Hook is more than just a pirate film, it is more than just Peter Pan versus Captain Hook; in essence, it is a story of how Peter learns that to live is an awfully big adventure and more. Of how an adult, who used to be a young boy, tries to find his inner child & finds the joy that he once experienced as a youngster but as a grown-up & uses that to help him overcome his biggest obstacles. And that being a miserable, middle-aged sod won't get him very far in life. 

It's a shame, however, the cynics towards this film don't and refuse to realise this, and in understanding the film's intentions that lie within this particular telling of Peter Pan, in our (or be it my) defence of Hook. I guess it's all a matter of taste, and whilst people were not so keen on Robin Williams and Julia Roberts's portrayals of their respective characters, of Rufio, of the idea of an adult Peter Pan, nor were they impressed by Spielberg's direction, this film never ceases to make me smile & fill me with joy.  




(above: a line taken from the original 1953 Disney version of Peter Pan, which was later uttered by Julia Roberts's Tinkerbell in Hook)



Summary

 
Pros +

- Star-studded cast
- Great performances by the experienced veterans, Robin Williams and Dustin Hoffman
- Lavished sets 
- Interesting rendition of the Peter Pan tale told from a different perspective
- Excellent score by John Williams 
- Has heart, warmth and emotion 
- The Peter Pan & Tinkerbell or be it Robin Williams and Julia Roberts onscreen kiss (!) 


Cons -

- Peter's kids, or be it more specifically Maggie 
- Peter's Wife, Moira
-The writers could've done a bit more with Julia Roberts's Tinkerbell 
- The ending 



Final Verdict:

25 years ago the critics and naysayers derided this version of Peter Pan as being nothing more than infantile, childish and over-the-top in its delivery. 25 years later, whilst it is still considered a black sheep on Spielberg's filmography, this somewhat refreshing and alternate take on the Pan story, gave it its fair due as an underrated & Spielberg diamond in the rough. & for Williams, Roberts and Hoffman, their careers after Hook were on the up during the 1990s, right after the release of this film.  

I didn't really find much fault with Hook, besides Peter's daughter, Maggie and his wife. All the other characters were interesting, especially the antagonist, Captain Hook (played exceptionally well by Dustin Hoffman). The performances by the main stars were terrific in my book; including those of Julia Roberts, whereby most of the unfair bashing of this film was aimed directly at her role as fairy Tinkerbell. 

The stylistic choices that are in this film would have been accepted better, had Hook been made and released today, rather than in 1991. 

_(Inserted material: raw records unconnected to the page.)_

Relaxed structures: BaSrO4

Biaxial strain was applied to BaSrO4 in the (100) plane. Positive strain is tensile. Indices refer to the conventional cell of the ordered crystal (Cmmm). On the tetragonal axes of the simpler crystal in which Sr and Ba aren't told apart, (100) is of the type {110}. The atoms and the rest of the lattice relaxed, so that the only stress is the imposed one.

BaSrO4 (Cmmm), relaxed in LDA (our DFT code):
{"group": "Cmmm", "cell": {"a": 5.122, "b": 6.553, "c": 5.122}, "sites": [["Ba", "2c", 0, 0.5, 0.5], ["O", "4i", 0, 0.3885, 0], ["O", "4j", 0, 0.1107, 0.5], ["Sr", "2a", 0, 0, 0]]}

BaSrO4 (Cmmm), relaxed in BEEF-vdW (VASP):
{"group": "Cmmm", "cell": {"a": 5.286, "b": 6.947, "c": 5.285}, "sites": [["Ba", "2c", 0, 0.5, 0.5], ["O", "4i", 0, 0.3903, 0], ["O", "4j", 0, 0.1089, 0.5], ["Sr", "2a", 0, 0, 0]]}

BaSrO4 (Cmmm), relaxed in r2SCAN+D4 (our DFT code):
{"group": "Cmmm", "cell": {"a": 5.208, "b": 6.745, "c": 5.208}, "sites": [["Ba", "2c", 0, 0.5, 0.5], ["O", "4i", 0, 0.3895, 0], ["O", "4j", 0, 0.1095, 0.5], ["Sr", "2a", 0, 0, 0]]}

BaSrO4 (Cmmm), relaxed in PBEsol+D3 (SIESTA):
{"group": "Cmmm", "cell": {"a": 5.173, "b": 6.679, "c": 5.172}, "sites": [["Ba", "2c", 0, 0.5, 0.5], ["O", "4i", 0, 0.3879, 0], ["O", "4j", 0, 0.1112, 0.5], ["Sr", "2a", 0, 0, 0]]}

Hook may not be top of everyone's favourite Robin Williams movies list, but for someone like myself who grew up as a child in 1991 and saw him kick pirate ass, as well as unveiling all of his emotional layers in his portrayal as Peter Pan that I never thought he had before as a character actor, Robin truly did him justice. Thus proving he really can play any role and in any genre. 

Arguably, it's a live-action Peter Pan film that remains truer & far closer to the original source material than 2015's Pan & 2003's Peter Pan.

If I have to choose one- and one movie only to treasure for the rest of my life, it would definitely be Hook

I love so many of his movies, but truly, this one, alongside Good Morning, Vietnam - performance-wise springs to mind the most and stands out for me when it comes to Robin Williams. 

Thanks to him, Pan, was indeed, the man.